My first question: “Don’t I remember you talking about Joseph Ratzinger’s concept of tradition in our kitchen in Atlanta?” Really. That’s my opening question, partly because I found the paper thought-provoking and not suspicion-arousing. But, more importantly, I will ask that question (probably in the kitchen) because it tells me something really important about scholarship. I think sometimes that my husband devours books and churns out essays. That’s true, but the essay-churning–if I am right about the conversation at least four years ago in our kitchen in Atlanta–lags significantly behind the book-devouring.
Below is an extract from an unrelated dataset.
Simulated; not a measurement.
{"formula": "Y3RhIn2Al3", "space_group": "P-62m", "property": "electric field gradients and quadrupole couplings", "method": {"name": "r²SCAN", "program": "dft", "known_error": "In our tests on 74 crystals, 83 quadrupole couplings of various elements lay typically 10% from the measured ones, and within 25% four times in five, though small ones can be far off."}, "notes": ["The gradients are for atoms at rest. Vzz is the tensor's principal value of largest size. A coupling is the size of eQVzz/h, for the isotope's tabulated quadrupole moment Q (Stone, IAEA, INDC(NDS)-0833, 2021).", "Spin–orbit coupling is left out, which can move the gradients at and beside In. In our tests it moved some heavy elements' by next to nothing, and Bi's in Bi₂Se₃ by over half."], "caution": "Some of these results are doubtful; see the notes after them.", "structure": {"cell": {"a": 7.158, "c": 4.423}, "sites": [["Y", "3f", 0.3998, 0, 0], ["Rh", "1a", 0, 0, 0], ["In", "2d", "1/3", "2/3", 0.5], ["Al", "3g", 0.779, 0, 0.5]], "relaxed_in": "r²SCAN", "starting_structure": "a calculated one from the Alexandria database"}, "values": {"sites": {"Y": {"Vzz_1e21_V_per_m2": -3.11, "asymmetry": 0.83}, "Rh": {"Vzz_1e21_V_per_m2": -2.39, "asymmetry": 0.0}, "In": {"Vzz_1e21_V_per_m2": -13.4, "asymmetry": 0.0, "isotope": "115In", "quadrupole_coupling_size_MHz": 249, "highest_NQR_line_MHz": 41.6}, "Al": {"Vzz_1e21_V_per_m2": -2.08, "asymmetry": 0.04, "Vzz_axis": "along c", "isotope": "27Al", "quadrupole_coupling_size_MHz": 7.39, "highest_NQR_line_MHz": 2.22}}}, "ground_state": {"method": "r²SCAN", "program": "dft", "energy_above_hull_meV_per_atom": 15, "magnetic_order": "none"}, "notes_on_the_results": {"notes": ["By Löwdin's projections, Al's p orbital along the axis of Vzz holds 0.91 electrons, and the two across it 0.70 each on average. These counts move charge from anions to cations, so they compare only between sites with like neighbours, and to about 0.03 electron. In our tests such counts followed large changes of a gradient, but not always those of about 10%.", "At Y, Rh and In, a coarser mesh of k-points may change the gradient by up to a quarter, or by 0.04 × 10²¹ V/m² where it is small.", "Where the asymmetry is near 1, Vzz's sign and axis say little."]}, "run_times": {"this_property": ["r²SCAN single point with electric field gradients (9 atoms, 2,736 k-points): 14 s on 16 vCPUs (AMD EPYC).", "r²SCAN single point with electric field gradients (9 atoms, 1,215 k-points): 28 s on 4 vCPUs (AMD EPYC).", "r²SCAN single point (9 atoms, 539 k-points): 18 s on 4 vCPUs (AMD EPYC).", "Together these used 6.8 vCPU-minutes."]}}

Percolating happens.
That’s hopeful. Really hopeful. I don’t devour books, I glide over them like a glacier. And I only churn out to-do lists these days…and Christmas cards, when the time comes. Essays? Not so much. I think about things; I dream of papers I’d like to publish, books I’d like to write. Sometimes I make lists of those, too… But I find all the small spaces in which Lewis seems to get so much done completely occupied. My interstitial spaces, those odd moments in which I might read a few pages or jot down notes, are the spaces in which school uniform is ordered, birthday parties are planned, online Christmas shopping begins, a chore chart is devised, school supplies are organized, and Lucy’s clothes are sorted–she’s grown out of that and that and that…what does she need now? I store information about shoe sizes and coat sizes, teachers’ names and school holidays, doctor appointments and childcare arrangements. Neither in my head nor in my weekly schedule do I find time to divert to scholarship. I know, because I tried for several weeks to take an idea and make it into an essay, using those in-between times. The number of balls I would have had to drop was completely unacceptable.
That’s neither a complaint nor an excuse. It just is. So the idea that percolating is a part of the process for everyone does give me hope. Because one day I won’t have to choose between reading the paper next to my sleeping toddler, or going to the conference to hear it. I will have more time to read slowly and write slightly less slowly. But I won’t get to choose between my 2-year-old (and my 11-year-old, my 9-year-old, and my 6-year-old, for that matter) and some conference or other. Conferences will come again, year after year. But that little sigh I just heard will not be the same the next time the Edinburgh Dogmatics Conference comes around.
All the same, I am glad I had a chance to read the paper. It really is quite good.